Overall, the present invention first forms at least a gate structure on a substrate, forms a silicon layer preferably composed of amorphous silicon on the substrate and the gate structure, planarizes the silicon layer, uses RMG process to transform the gate structure into metal gate, removes the silicon layer on one side of the gate structure to form contact hole, and then forms a contact plug in the contact hole. This produces a device having silicon layer on one side of the gate structure and contact plug on the other side of the gate structure. By using the aforementioned fabrication process, it would be desirable to reduce the difficulty for fabricating contact plugs as the semiconductor industry enters lOnm node and beyond and increase the contact area of the contact plug at the same time.
Those skilled in the art will readily observe that numerous modifications and alterations of the device and method may be made while retaining the teachings of the invention.

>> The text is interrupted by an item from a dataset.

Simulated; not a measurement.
{"formula": "Ti5CuSb3", "space_group": "P6_3/mcm", "property": "pair of antisites", "of": {"defect": "Cu and Sb on each other's sites", "charge": 0}, "method": {"name": "r²SCAN supercell, relaxed in a fixed cell", "program": "dft", "known_error": "It wasn't checked against measurement; in our tests larger cells changed it by up to 0.52 eV, and may change it by more where the two atoms aren't neighbours or leave their sites."}, "notes": ["Two nearby atoms of unlike elements, from among Cu, Sb and Ti, were exchanged in a supercell of 54 atoms that repeats every 9.8 Å, and all atoms were relaxed in the fixed cell.", "An element's sites are numbered in the order in which the structure lists them.", "The values leave out spin–orbit coupling."], "values": {"energy_to_exchange_two_nearby_atoms_eV": 1.49}, "structure": {"cell": {"a": 8.145, "c": 5.476}, "sites": [["Ti", "4d", "1/3", "2/3", 0], ["Ti", "6g", 0.2671, 0, 0.25], ["Cu", "2b", 0, 0, 0], ["Sb", "6g", 0.617, 0, 0.25]], "relaxed_in": "r²SCAN", "starting_structure": "a calculated one from the Materials Project"}, "ground_state": {"method": "r²SCAN", "program": "dft", "energy_above_hull_meV_per_atom": 0, "magnetic_order": "none"}, "notes_on_the_results": {"notes": ["The cheapest pair is Cu–Sb (3.41 Å), whose exchange takes 1.49 eV.", "The mean distance to the atoms that were nearest to each site goes from 2.61 to 2.69 Å with Sb on Cu's site (6 Ti and 2 Cu, which end at 2.66 to 2.81 Å) and from 2.86 to 2.81 Å with Cu on Sb's site (9 Ti, which end at 2.67 to 2.98 Å).", "A learned potential (PET-OMat) gave DFT its first guesses, and found no other low minimum by pushing the atoms around this pair, leaving aside any in which it goes back. Also relaxed: Cu–Ti2 (2.57 Å), 0.56 eV higher. That comparison is only on the relaxation's coarser k-points. Further pairs were relaxed only with that potential, which puts Cu–Ti1 (4.70 Å), Sb–Ti2 (2.77 Å), Sb–Ti1 (2.88 Å) and 2 more higher, though it can misrank them."]}, "run_times": {"this_property": ["The learned potential PET-OMat, relaxations of a supercell with an antisite pair (54 atoms, 7 defect positions): 23 s on 16 vCPUs (Intel Xeon).", "r²SCAN relaxation in a fixed cell, 4 runs (54 atoms, 3×3×3 k-mesh): from 54 s (4 steps) to 4.0 min (spin-polarised, 5 steps) on 16 vCPUs (AMD EPYC), summing to 6.7 min.", "r²SCAN single point, 5 runs: from 33 s (18 atoms, 480 k-points) to 3.1 min (54 atoms, 160 k-points) on 16 vCPUs (AMD EPYC), summing to 9.7 min.", "r²SCAN single point (18 atoms, 81 k-points): 14 s on 4 vCPUs (AMD EPYC).", "Together these used 4.5 vCPU-hours.", "Its runs, timed or not, include those on the perfect crystal."]}}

Accordingly, the above disclosure should be construed as limited only by the metes and bounds of the appended claims.

Claims

1. A method for fabricating semiconductor device, comprising:

providing a substrate having a gate structure thereon;

forming a silicon layer on the substrate to cover the gate structure entirely;

planarizing the silicon layer; and

performing a replacement metal gate (RMG) process to transform the gate structure into a metal gate.

2. The method of claim 1, wherein the silicon layer comprises an amorphous silicon layer.

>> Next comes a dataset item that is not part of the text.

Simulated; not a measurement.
{"formula": "KCu2VSe4", "space_group": "Ama2", "property": "band gap under pressure", "method": {"name": "r²SCAN, from cells of slightly less and more volume with the shape and atoms relaxed, at 0 K", "program": "dft", "known_error": "In our tests of r²SCAN on nine mostly stiff crystals without moments, the gap's dE/d ln V was on average 1.0 eV from the measured one and its dE/dP 7 meV per GPa, though a soft crystal's error per GPa can be many times that."}, "notes": ["The remaining notes are on the crystal's structure and ground state.", "r²SCAN puts Cu's and Ag's filled d levels too high, so such a compound's gap is typically 0.6 to 1.1 eV too narrow, and can close."], "caution": "Some of these results are doubtful; see the notes after them.", "structure": {"cell": {"a": 7.625, "b": 18.706, "c": 5.566}, "sites": [["K", "4b", 0.25, 0.1846, 0], ["Cu", "4a", 0, 0, 0.2528], ["Cu", "4b", 0.25, 0.3921, 0.2358], ["V", "4b", 0.25, 0.3921, 0.7364], ["Se", "4b", 0.25, 0.2918, 0.5017], ["Se", "4b", 0.25, 0.4951, 0.4926], ["Se", "8c", -0.0007, 0.1092, 0.4746]], "relaxed_in": "r²SCAN", "starting_structure": "a measured one from the Crystallography Open Database"}, "values": {"gap_slope_with_pressure_meV_per_GPa": -20.6, "gap_slope_with_log_volume_eV": 0.47, "least_direct_gap_slope_with_log_volume_eV": 0.3, "hydrostatic_bulk_modulus_GPa": 22.9}, "ground_state": {"method": "r²SCAN", "program": "dft", "energy_above_hull_meV_per_atom": 0, "band_gap_eV": 1.0, "magnetic_order": "none"}, "notes_on_the_results": {"notes": ["With 2% less and more volume (steps of 0.02 in ln V), and the shape and atoms relaxed, the pressure changes by +0.49 and −0.42 GPa, which is a bulk modulus of 22.9 GPa. Each 1% of volume changes a by 0.38%, b by 0.46% and c by 0.16%.", "The r²SCAN gap changes by −10 meV when squeezed and by +9 meV when stretched, so dE/d ln V is 0.47 eV and dE/dP is −20.6 meV per GPa.", "The least direct gap changes by −6 meV when squeezed and by +6 meV when stretched, so its dE/d ln V is 0.30 eV and its dE/dP is −13.2 meV per GPa.", "A slope of under 1 eV in the volume is within the method's error, so even its sign is unsure."]}, "run_times": {"this_property": ["r²SCAN relaxation in a fixed cell, 6 runs (16 atoms, 120 k-points): from 24 s (2 steps) to 47 s (5 steps) on 16 vCPUs (AMD EPYC), summing to 3.4 min.", "r²SCAN single point with band energies, 3 runs (16 atoms, 24 k-points): from 26 s to 29 s (both of those: bands at 17 k-points) on 4 vCPUs (AMD EPYC), summing to 83 s.", "Together these used 60 vCPU-minutes."]}}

3. The method of claim 1, further comprising forming a liner on the substrate and the gate structure before forming the silicon layer.

4. The method of claim 3, wherein the liner comprises silicon oxide or silicon nitride.

5. The method of claim 1, further comprising:

forming a spacer adjacent to the gate structure;

forming a source/drain region in the substrate adjacent to the spacer; and

forming the silicon layer to cover the gate structure and the spacer.

6. The method of claim 5, further comprising:

removing part of the silicon layer adjacent to the gate structure after planarizing the silicon layer to form a contact hole; and

forming a first contact plug in the contact hole.

7. The method of claim 6, wherein the first contact plug contacts the spacer directly.

8. The method of claim 6, further comprising:

forming an interlayer dielectric (ILD) layer on the silicon layer, the gate structure, and the first contact plug; and

forming a second contact plug in the ILD layer and electrically connect to the first contact plug.

9. A semiconductor device, comprising:

a substrate;

a first gate structure on the substrate;

a first spacer adjacent to the first gate structure;

a first contact plug adjacent to the first gate structure and contact the first spacer directly; and

a silicon layer around the first gate structure.

10. The semiconductor device of claim 9, wherein the silicon layer comprises an amorphous silicon layer.

11. The semiconductor device of claim 9, further comprising:

a second gate structure on the substrate;

a second spacer adjacent to the second gate structure;

the silicon layer around the second gate structure; and

the first contact plug between the first gate structure and the second gate structure,

wherein the first contact plug contacts the first spacer and the second spacer.

12. The semiconductor device of claim 11, wherein the top surfaces of the silicon layer, the first gate structure, the second gate structure, and the first contact plug are coplanar.

13. The semiconductor device of claim 11, further comprising:

an interlayer dielectric (ILD) layer on the silicon layer, the first gate structure, and the second gate structure; and

a plurality of second contact plugs in the ILD layer and electrically connected to the first gate structure, the second gate structure, and the first contact plug.